What tools do you use during sessions? For interview guides, notes, recording, prototypes, etc.
Currently we’re using zoom.us to hold video conference sessions, which also allows us to record the session. We use InVision prototypes to show screens, google docs for the script and google sheets for the notes. If the session was about usability, we use InVision or Marvel more heavily and design the session around recording the user’s interactions with our screens.
Are there any tricks you use to make participants feel relaxed or more expressive during sessions?
If I’m relaxed and friendly, the participants are immediately relaxed and friendly. Prep your intro, memorize it and you’ll feel more at ease and natural when you say it.

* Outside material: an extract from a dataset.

barrier": {"bar": "missed, with an error in a change of substrate of 0.63 eV, against a bar of 0.40 and 1.31 for predicting no change", "least_change_taken_as_resolved": "0.65 eV"}, "hole barrier": {"bar": "missed, with an error in a change of substrate of 0.80 eV, against a bar of 0.40 and 1.71 for predicting no change", "least_change_taken_as_resolved": "0.8 eV"}}, "failed": {"a barrier's change between two metals on one substrate": "an error of 0.44 eV, against a bar of 0.40 and 0.38 for predicting no change", "work of separation": "an error in a change of 1.04 J/m², against a bar of 0.45 and 0.54 for predicting no change"}}, "known_limit": "Against measurements of liquid metals on crystals with a gap, this method's works of separation did worse than predicting no change. They are those of ideal, clean faces, and can be many times the measured ones, above all on diamond, SiC and nitrides.", "warnings": ["Nothing tests how far the two crystals would react in time, or whether this interface could be grown. Other faces, endings or oxygen contents can give very different values."], "caution": "Some of these results are doubtful; see the notes after them.", "substrate": {"formula": "Te2SO7", "space_group": "Pmn2_1", "lattice_lengths_A": [8.824, 6.931, 4.598], "face": "(110)", "cells_in_the_ending": 1, "outer_planes_before_relaxing": "O₂, O at 0.5 Å, TeS at 1.0 Å, TeO₂ at 1.6 Å", "on_the_relaxed_bare_face": "each element's outermost atom lies at a depth of 0.0 Å for O, 0.9 Å for Te and 1.3 Å for S", "hse06_gap_eV": 4.83, "r2scan_rvv10_gap_without_spin_orbit_coupling_eV": 4.11, "spin_orbit_coupling_included": true, "bare_ionisation_energy_eV": 8.3, "bare_electron_affinity_eV": 3.48}, "film": {"formula": "NiAl", "space_group": "Pm-3m", "lattice_lengths_A": [2.857, 2.857, 2.857], "face": "(110)", "cells_in_the_ending": 1, "outer_planes_before_relaxing": "NiAl, NiAl at 2.0 Å", "on_the_relaxed_bare_face": "each element's outermost atom lies at a depth of 0.0 Å for Al and 0.2 Å for Ni", "note": "The lattice lengths are the unstrained crystal's, and the bare levels the strained film's.", "bare_work_function_eV": 4.91}, "fit": "9 cells of NiAl(110) on 2 of Te₂SO₇(110), with [1-13] along [001], in 103.2 Å² and 268 atoms; the film is strained by +3.0% and −3.6% in the plane and +0.4% along its normal", "values": {"electron_barrier_eV": 2.35, "hole_barrier_eV": 2.47, "work_of_separation_J_per_m2": 1.22, "shortest_distance_across_A": 1.8, "interface_dipole_eV": -0.92}, "standard_errors": {}, "definitions": {"electron_barrier_eV": "The substrate's conduction edge less the Fermi level.", "hole_barrier_eV": "The Fermi level less the substrate's valence edge.", "work_of_separation_J_per_m2": "The energy to part the interface into two relaxed slabs, with the film still strained.", "shortest_distance_across_A": "The shortest distance between an atom of the substrate and one of the film.", "interface_dipole_eV": "How far joining raises the film's levels against the substrate's, from where a common vacuum level puts them."}, "search": ["the learned potential PET-MAD, with D3's dispersion, relaxed 32 placings, and has a work of separation of 1.29 J/m² for this one", "Te₂SO₇ ends, before relaxing and in one cell of its face, in O₂, O at 0.5 Å, TeS at 1.0 Å, TeO₂ at 1.6 Å", "NiAl ends, before relaxing and in one cell of its face, in NiAl, NiAl at 2.0 Å"], "other_endings": [], "bonding": "shortest distance across 1.80 Å (Al–O, the film's atom first); contacts within 1.17 times their covalent radii and 0.7 Å of both atoms' shortest: Al–O 4.8 per nm² at 1.80–1.84 Å, Ni–O 2.9 per nm² at 1.95–2.22 Å, Ni–Te 2.9 per nm² at 2.52–2.57 Å, Al–Te 1.0 per nm² at 2.56 Å", "structure": {"cell_A": [[-9.196, 0.0, 0.0], [-4.598, -11.221, 0.0], [0.0, 0.0, 48.0]], "symbols": "O O O Te S O Te O O O O O O Te O S Te O O O O O O Te S O Te O O O O O O Te O S Te O O O O O O Te S O Te O O O O O O Te O S Te O O O O O O Te S O Te O O O O O O Te O S Te O O O O O O Te S O Te O O O O O O Te O S Te O O O O O O Te S O Te O O O O O O Te O S Te O O O O O O Te S O Te O O O O O O Te O S Te O O O O O O Te S O Te O O O O O O Te O S Te O O O Ni Al Ni Al Ni Al Ni Al Ni Al Ni Al Ni Al Ni Al Ni Al Ni Al Ni Al Ni Al Ni Al Ni Al Ni Al Ni Al Ni Al Ni Al Ni Al Ni Al Ni Al Ni Al Ni Al Ni Al Ni Al Ni Al Ni Al Ni Al Ni Al Ni Al Ni Al Ni Al Ni Al Ni Al Ni Al Ni Al Ni Al Ni Al Ni Al Ni Al Ni Al Ni Al Ni Al Ni Al Ni Al Ni Al Ni Al Ni Al Ni Al Ni Al Ni Al Ni Al Ni Al Ni Al", "substrate_atoms": 160, "positions_from_the_learned_potential_A": [[-8.91, -9.98, 7.73], [-7.28, -7.36, 7.36], [-5.78, -0.67, 8.01], [-4.24, -7.47, 8.23], [-4.95, -10.87, 8.69], [-8.71, -5.57, 8.87], [-6.99, -2.29, 9.1], [-5.32, -3.22, 9.07], [-8.53, -0.36, 9.52], [-5.81, -10.05, 9.61], [-8.15, -8.13, 10.13], [-6.2, -6.71, 10.24], [-7.61, -3.67, 10.4], [-4.69, -4.6, 10.4], [-6.43, -1.37, 10.69], [-7.28, -7.26, 11.05], [-6.92, -10.83, 11.38], [-8.12, -6.18, 11.62], [-5.2, -10.78, 12.2], [-6.83, -8.14, 12.12], [-9.06, -3.22, 13.0], [-7.49, -0.61, 13.06], [-5.79, -5.15, 13.48], [-4.62, -0.53, 13.86], [-4.96, -4.06, 14.08], [-8.78, -9.99, 14.48], [-6.91, -6.75, 14.64], [-5.19, -7.55, 14.76], [-8.47, -4.68, 14.86], [-5.79, -3.23, 14.99], [-8.09, -1.28, 15.69], [-6.17, -11.05, 15.83], [-7.49, -8.18, 15.93], [-4.62, -8.97, 16.05], [-6.48, -5.74, 16.21], [-7.26, -0.44, 16.61], [-6.91, -3.97, 16.82], [-8.09, -10.58, 17.2], [-5.19, -3.9, 17.62], [-6.76, -1.29, 17.69], [-9.06, -7.5, 18.45], [-7.49, -4.89, 18.51], [-5.79, -9.43, 18.93], [-4.62, -4.82, 19.31], [-4.96, -8.34, 19.53], [-8.78, -3.05, 19.93], [-6.91, -11.03, 20.09], [-5.19, -0.61, 20.21], [-8.47, -8.96, 20.31], [-5.79, -7.51, 20.44], [-8.09, -5.56, 21.14], [-6.17, -4.11, 21.28], [-7.49, -1.24, 21.38], [-4.62, -2.03, 21.5], [-6.48, -10.02, 21.66], [-7.26, -4.72, 22.06], [-6.91, -8.25, 22.27], [-8.09, -3.64, 22.65], [-5.19, -8.18, 23.07], [-6.76, -5.57, 23.14], [-8.79, -0.65, 23.96], [-7.52, -9.15, 24.03], [-5.54, -2.53, 24.51], [-4.58, -9.16, 24.75], [-4.9, -1.3, 25.17], [-8.94, -7.3, 25.42], [-6.74, -4.07, 25.47], [-5.27, -5.33, 25.24], [-8.35, -2.1, 25.9], [-5.79, -0.62, 26.07], [-8.13, -9.84, 26.71], [-6.35, -8.19, 26.64], [-7.61, -5.42, 26.88], [-4.59, -6.21, 26.82], [-5.76, -3.63, 27.07], [-7.31, -8.89, 27.48], [-6.76, -2.44, 28.51], [-8.15, -7.96, 28.27], [-4.15, -4.7, 29.34], [-6.53, -9.73, 28.48], [-4.31, -9.98, 7.73], [-11.88, -7.36, 7.36], [-1.18, -0.67, 8.01], [-8.84, -7.47, 8.23], [-9.54, -10.87, 8.69], [-4.12, -5.57, 8.87], [-2.39, -2.29, 9.1], [-9.92, -3.22, 9.07], [-3.94, -0.36, 9.52], [-10.41, -10.05, 9.61], [-3.56, -8.13, 10.13], [-10.8, -6.71, 10.24], [-3.02, -3.67, 10.4], [-9.29, -4.6, 10.4], [-1.83, -1.37, 10.69], [-11.87, -7.26, 11.05], [-11.52, -10.83, 11.38], [-3.52, -6.18, 11.62], [-9.8, -10.78, 12.2], [-11.42, -8.14, 12.12], [-4.46, -3.22, 13.0], [-2.9, -0.61, 13.06], [-10.39, -5.15, 13.48], [-9.21, -0.53, 13.86], [-9.56, -4.06, 14.08], [-4.18, -9.99, 14.48], [-11.51, -6.75, 14.64], [-9.79, -7.55, 14.76], [-3.88, -4.68, 14.86], [-10.39, -3.23, 14.99], [-3.5, -1.28, 15.69], [-10.77, -11.05, 15.83], [-12.09, -8.18, 15.93], [-9.21, -8.97, 16.05], [-11.08, -5.74, 16.21], [-2.66, -0.44, 16.61], [-2.32, -3.97, 16.82], [-12.69, -10.58, 17.2], [-9.79, -3.9, 17.62], [-2.16, -1.29, 17.69], [-4.46, -7.5, 18.45], [-2.9, -4.89, 18.51], [-10.39, -9.43, 18.93], [-9.21, -4.82, 19.31], [-9.56, -8.34, 19.53], [-4.18, -3.05, 19.93], [-11.51, -11.03, 20.09], [-0.6, -0.61, 20.21], [-3.88, -8.96, 20.31], [-10.39, -7.51, 20.44], [-3.5, -5.56, 21.14], [-10.77, -4.11, 21.28], [-2.9, -1.24, 21.38], [-9.21, -2.03, 21.5], [-11.08, -10.02, 21.66], [-2.66, -4.72, 22.06], [-11.51, -8.25, 22.27], [-3.5, -3.64, 22.65], [-9.79, -8.18, 23.07], [-11.36, -5.57, 23.14], [-4.46, -0.45, 24.04], [-12.05, -9.24, 23.96], [-1.15, -2.38, 24.52], [-9.27, -9.12, 24.75], [-9.34, -1.36, 25.12], [-3.95, -7.52, 25.55], [-2.32, -3.73, 25.57], [-9.82, -4.71, 25.6], [-3.71, -1.81, 25.93], [-0.91, -0.43, 25.95], [-12.58, -10.05, 26.59], [-10.9, -8.38, 27.17], [-2.89, -5.42, 26.76], [-9.36, -6.1, 26.85], [-1.84, -3.02, 27.34], [-11.91, -9.31, 27.65], [-2.21, -1.18, 28.04], [-3.79, -8.49, 28.39], [-9.62, -1.13, 28.94], [-11.34, -10.26, 28.65], [-9.48, -6.56, 40.49], [-9.99, -9.05, 40.64], [-8.72, -8.43, 38.51], [-10.76, -7.18, 38.57], [-9.48, -6.56, 36.54], [-9.99, -9.05, 36.53], [-8.71, -8.42, 34.52], [-10.77, -7.2, 34.5], [-9.44, -6.56, 32.56], [-9.96, -9.04, 32.51], [-8.68, -8.44, 30.56], [-10.67, -7.15, 30.48], [-12.04, -7.8, 40.49], [-12.55, -10.3, 40.64], [-11.27, -9.68, 38.51], [-4.12, -8.43, 38.57], [-12.04, -7.8, 36.54], [-12.55, -10.3, 36.53], [-11.28, -9.68, 34.5], [-4.12, -8.45, 34.49], [-12.06, -7.84, 32.4], [-12.55, -10.29, 32.48], [-11.17, -9.63, 30.58], [-4.1, -8.45, 30.23], [-8.46, -1.57, 40.49], [-8.97, -4.06, 40.64], [-7.69, -3.44, 38.51], [-9.74, -2.2, 38.57], [-8.46, -1.57, 36.54], [-8.97, -4.07, 36.53], [-7.69, -3.43, 34.52], [-9.76, -2.22, 34.51], [-8.5, -1.65, 32.49], [-8.95, -4.09, 32.53], [-7.63, -3.56, 30.53], [-9.67, -2.32, 30.33], [-5.4, -9.05, 40.49], [-1.31, -0.32, 40.64], [-4.63, -10.92, 38.51], [-6.67, -9.68, 38.57], [-5.4, -9.05, 36.54], [-1.31, -0.33, 36.53], [-4.64, -10.94, 34.49], [-6.66, -9.68, 34.5], [-5.4, -9.13, 32.39], [-1.34, -0.41, 32.47], [-4.68, -11.02, 30.61], [-6.67, -9.7, 30.34], [-1.82, -2.82, 40.49], [-2.33, -5.31, 40.64], [-10.25, -4.69, 38.51], [-3.1, -3.44, 38.57], [-1.82, -2.82, 36.54], [-2.33, -5.31, 36.53], [-10.26, -4.71, 34.51], [-3.09, -3.45, 34.51], [-1.84, -2.86, 32.41], [-2.32, -5.33, 32.5], [-10.18, -4.72, 30.61], [-3.1, -3.55, 30.27], [-7.95, -10.3, 40.49], [-3.86, -1.57, 40.64], [-2.59, -0.95, 38.51], [-9.23, -10.92, 38.57], [-7.95, -10.3, 36.54], [-3.86, -1.57, 36.53], [-2.58, -0.95, 34.51], [-9.21, -10.91, 34.54], [-7.91, -10.33, 32.48], [-3.89, -1.62, 32.53], [-2.74, -1.15, 30.5], [-9.19, -10.93, 30.5], [-4.37, -4.06, 40.49], [-4.88, -6.56, 40.64], [-3.61, -5.94, 38.51], [-5.65, -4.69, 38.57], [-4.37, -4.06, 36.54], [-4.88, -6.56, 36.53], [-3.6, -5.94, 34.52], [-5.64, -4.68, 34.53], [-4.38, -4.06, 32.49], [-4.87, -6.57, 32.54], [-3.56, -6.08, 30.61], [-5.63, -4.79, 30.33], [-5.91, -0.32, 40.49], [-6.42, -2.82, 40.64], [-5.14, -2.2, 38.51], [-7.18, -0.95, 38.57], [-5.91, -0.32, 36.54], [-6.42, -2.82, 36.53], [-5.14, -2.19, 34.54], [-7.2, -0.95, 34.52], [-5.86, -0.29, 32.58], [-6.4, -2.82, 32.53], [-5.23, -2.13, 30.51], [-7.16, -0.83, 30.67], [-6.93, -5.31, 40.49], [-7.44, -7.8, 40.64], [-6.16, -7.18, 38.51], [-8.21, -5.94, 38.57], [-6.93, -5.31, 36.54], [-7.44, -7.81, 36.53], [-6.15, -7.18, 34.52], [-8.19, -5.93, 34.53], [-6.88, -5.29, 32.51], [-7.43, -7.83, 32.53], [-6.13, -7.2, 30.68], [-8.16, -5.97, 30.46]], "relaxed_positions_A": [[-8.91, -9.98, 7.73], [-7.28, -7.36, 7.36], [-5.78, -0.67, 8.01], [-4.24, -7.47, 8.23], [-4.95, -10.87, 8.69], [-8.71, -5.57, 8.87], [-6.99, -2.29, 9.1], [-5.32, -3.22, 9.07], [-8.53, -0.36, 9.52], [-5.81, -10.05, 9.61], [-8.15, -8.13, 10.13], [-6.2, -6.71, 10.24], [-7.61, -3.67, 10.4], [-4.69, -4.6, 10.4], [-6.43, -1.37, 10.69], [-7.28, -7.26, 11.05], [-6.92, -10.83, 11.38], [-8.12, -6.18, 11.62], [-5.2, -10.78, 12.2], [-6.83, -8.14, 12.12], [-9.06, -3.22, 13.0], [-7.49, -0.61, 13.06], [-5.79, -5.15, 13.48], [-4.62, -0.53, 13.86], [-4.96, -4.06, 14.08], [-8.78, -9.99, 14.48], [-6.91, -6.75, 14.64], [-5.19, -7.55, 14.76], [-8.47, -4.68, 14.86], [-5.79, -3.23, 14.99], [-8.09, -1.28, 15.69], [-6.17, -11.05, 15.83], [-7.49, -8.18, 15.93], [-4.62, -8.97, 16.05], [-6.48, -5.74, 16.21], [-7.26, -0.44, 16.61], [-6.91, -3.97, 16.82], [-8.09, -10.58, 17.2], [-5.19, -3.9, 17.62], [-6.76, -1.29, 17.69], [-9.06, -7.5, 18.45], [-7.49, -4.89, 18.51], [-5.79, -9.43, 18.93], [-4.62, -4.82, 19.31], [-4.96, -8.34, 19.53], [-8.78, -3.05, 19.93], [-6.91, -11.03, 20.09], [-5.19, -0.61, 20.21], [-8.47, -8.96, 20.31], [-5.79, -7.51, 20.44], [-8.09, -5.56, 21.14], [-6.17, -4.11, 21.28], [-7.49, -1.24, 21.38], [-4.62, -2.03, 21.5], [-6.48, -10.02, 21.66], [-7.26, -4.72, 22.06], [-6.91, -8.25, 22.27], [-8.09, -3.64,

How do you and your team document and share the insights you collect from user research?
Very quickly. Sometimes I will create a presentation with key findings, other times I’m gathering quick notes with highlights to share with the team. It’s not overly scientific for the stage of our company, but I can imagine spending a lot more time on findings readouts if this was a less frequent affair.
Mylestone is working on a really innovative offering, how does trying to get users comfortable with an entirely new paradigm affect how you build and market the product?
The short answer is that it’s been really hard, but we’re getting better every day. We’re still in the early stages of our company and we’re working on finding product-market fit, so our sessions are designed around customer development and problem-solution fit.
Our problem-solution sessions are designed around painting the picture of where we’re headed, explaining the problems we solve and seeing if the user identifies with those problems. Then we’re showing a possible solution (with pricing questions in there) and discussing it in detail with the participant. The area that’s challenging is we’re talking through something that the user needs to experience to truly understand so the nuance of how you paint the picture really matters. It’s certainly been a growth area for me, but it’s been amazingly fun too.
Getting users to trust you with their photos and memories is a big deal, how do you guys think about building trust and empathy with your users through the product itself?
The short answer: deliver something users truly value. Users won’t trust you with something as precious as photo libraries if you don’t show them the value early and often. We’re laser focused right now on the experience that builds trust. Since we’re in an alpha stage with our product, it’s early on, but we’ve got an amazing team working hard on this every day.